Jose del Peso wrote:
> Dear all,
>
> I have tried to submit a job this morning and it failed. The following
> output
> is obtained:
>
> _________________________________________________________
>
> [delpeso@grid010 atlas-simula]$ edg-job-submit --vo atlas testJob_SW.jdl
>
> Selected Virtual Organisation name (from --vo option): atlas
> Connecting to host lxn1188.cern.ch, port 7772
> Logging to host lxn1188.cern.ch, port 9002
> **** Error: API_NATIVE_ERROR ****
> Error while calling the "edg_wll_RegisterJobSync" native api
> Unable to Register the Job:
> https://lxn1188.cern.ch:9000/XN2EtYRRsFLZ-Tsan94D7w
> to the LB logger at: lxn1188.cern.ch:9002
> SSL Error (sslv3 alert handshake failure)
Indeed, it was an error that is new to us: the edg-wl-logd somehow got
an invalid proxy at the time its proxy file was renewed at 08:26.

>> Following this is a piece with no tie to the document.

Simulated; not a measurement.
{"formula": "Hf2TiNi2Pd2As4", "space_group": "Pm", "property": "electric field gradients and quadrupole couplings", "method": {"name": "r²SCAN", "program": "our DFT code", "known_error": "In our tests on 74 crystals, 83 quadrupole couplings of various elements lay typically 10% from the measured ones, and within 25% four times in five, though small ones can be far off."}, "notes": ["The gradients are for atoms at rest. Vzz is the tensor's principal value of largest size. A coupling is the size of eQVzz/h, for the isotope's tabulated quadrupole moment Q (Stone, IAEA, INDC(NDS)-0833, 2021). A site's number counts its element's sites in the structure's order.", "Spin–orbit coupling is left out, which can move the gradients at and beside Hf. In our tests it moved some heavy elements' by next to nothing, and Bi's in Bi₂Se₃ by over half."], "caution": "Some of these results are doubtful; see the notes after them.", "structure": {"cell": {"a": 6.36, "b": 3.784, "c": 7.47, "beta": 91.65}, "sites": [["Hf", "1a", 0, 0, 0], ["Hf", "1b", 0.0731, 0.5, 0.3702], ["Ti", "1a", 0.5013, 0, 0.8689], ["Ni", "1a", 0.3919, 0, 0.2426], ["Ni", "1b", 0.6819, 0.5, 0.1249], ["Pd", "1a", 0.8991, 0, 0.6174], ["Pd", "1b", 0.1838, 0.5, 0.7461], ["As", "1a", 0.3319, 0, 0.5524], ["As", "1a", 0.7657, 0, 0.3], ["As", "1b", 0.308, 0.5, 0.0687], ["As", "1b", 0.7613, 0.5, 0.8138]], "relaxed_in": "r²SCAN", "starting_structure": "a calculated one from the Open Quantum Materials Database"}, "values": {"sites": {"Hf1": {"Vzz_1e21_V_per_m2": -8.41, "asymmetry": 0.21, "isotope": "177Hf", "quadrupole_coupling_size_MHz": 686, "highest_NQR_line_MHz": 146}, "Hf2": {"Vzz_1e21_V_per_m2": -13.1, "asymmetry": 0.78, "isotope": "177Hf", "quadrupole_coupling_size_MHz": 1069, "highest_NQR_line_MHz": 214}, "Ti": {"Vzz_1e21_V_per_m2": -0.76, "asymmetry": 0.99, "isotope": "49Ti", "quadrupole_coupling_size_MHz": 4.52, "highest_NQR_line_MHz": 0.867}, "Ni1": {"Vzz_1e21_V_per_m2": 1.33, "asymmetry": 0.98, "isotope": "61Ni", "quadrupole_coupling_size_MHz": 5.22, "highest_NQR_line_MHz": 3.0}, "Ni2": {"Vzz_1e21_V_per_m2": 0.89, "asymmetry": 0.12, "isotope": "61Ni", "quadrupole_coupling_size_MHz": 3.5, "highest_NQR_line_MHz": 1.75}, "Pd1": {"Vzz_1e21_V_per_m2": null}, "Pd2": {"Vzz_1e21_V_per_m2": null}, "As1": {"Vzz_1e21_V_per_m2": 15.2, "asymmetry": 0.67, "Vzz_axis": "at 51° to its shortest bond (to Ni)", "isotope": "75As", "quadrupole_coupling_size_MHz": 114, "highest_NQR_line_MHz": 61.3}, "As2": {"Vzz_1e21_V_per_m2": -1.09, "asymmetry": 0.86, "Vzz_axis": "along b", "isotope": "75As", "quadrupole_coupling_size_MHz": 8.23, "highest_NQR_line_MHz": 4.59}, "As3": {"Vzz_1e21_V_per_m2": 3.77, "asymmetry": 0.24, "Vzz_axis": "towards a neighbouring Pd", "isotope": "75As", "quadrupole_coupling_size_MHz": 28.4, "highest_NQR_line_MHz": 14.3}, "As4": {"Vzz_1e21_V_per_m2": 11.0, "asymmetry": 0.07, "Vzz_axis": "at 13° to its shortest bond (to Ni)", "isotope": "75As", "quadrupole_coupling_size_MHz": 82.4, "highest_NQR_line_MHz": 41.2}}}, "ground_state": {"method": "r²SCAN", "program": "our DFT code", "energy_above_hull_meV_per_atom": 13, "magnetic_order": "none"}, "notes_on_the_results": {"notes": ["In 10²¹ V/m², Vzz comes out as −4.66 (asymmetry 0.02) at Pd1 and +3.09 (asymmetry 0.13) at Pd2. That isn't given as a value, since it's what is left of large parts that cancel, on which our codes have disagreed.", "By Löwdin's projections, As1's p orbital along the axis of Vzz holds 1.14 electrons, and the two across it 1.31 each on average; As3's p orbital along the axis of Vzz holds 1.31 electrons, and the two across it 1.32 each on average; As4's p orbital along the axis of Vzz holds 1.22 electrons, and the two across it 1.31 each on average. These counts move charge from anions to cations, so they compare only between sites with like neighbours, and to about 0.03 electron. In our tests an imbalance of under 0.2 electron followed the gradient poorly.", "The gradient at Ni1 and Ni2 is less sure than the known error says. In our repeats of gradients over 0.3 × 10²¹ V/m² that passed our other checks, our DFT code's and VASP's sizes differed by over a quarter at 17 of 48 sites of Ni and 12 of 44 of Ir, against 4% of all others.", "At Hf1, Hf2, Ti, Ni1 and Ni2, a coarser mesh of k-points may change the gradient by up to a quarter, or by 0.04 × 10²¹ V/m² where it is small.", "Where the asymmetry is near 1, Vzz's sign and axis say little."]}, "run_times": {"this_property": ["Our DFT code, r²SCAN single point with electric field gradients, 2 runs (11 atoms): 36 s (480 k-points) and 50 s (1,008 k-points) on 16 vCPUs (AMD EPYC).", "Our DFT code, r²SCAN single point (11 atoms, 480 k-points): 38 s on 16 vCPUs (AMD EPYC).", "Together these used 33 vCPU-minutes."]}}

Exactly 6 hours later the problem went away as the proxy was again renewed.
Unfortunately we did not catch the very proxy used during those 6 hours,
but we did change two things:
- the renewal job now runs every 5 minutes;
- it copies each proxy to an area for later analysis.
The RB uses a disk server to hold most of the WP1 state information,
which means the proxy happens to sit on an NFS; we have had problems
with a few other state files when they were on an NFS, but not with
any of the service proxies. We looked into the code and did not yet
see how it might fail in this respect.
|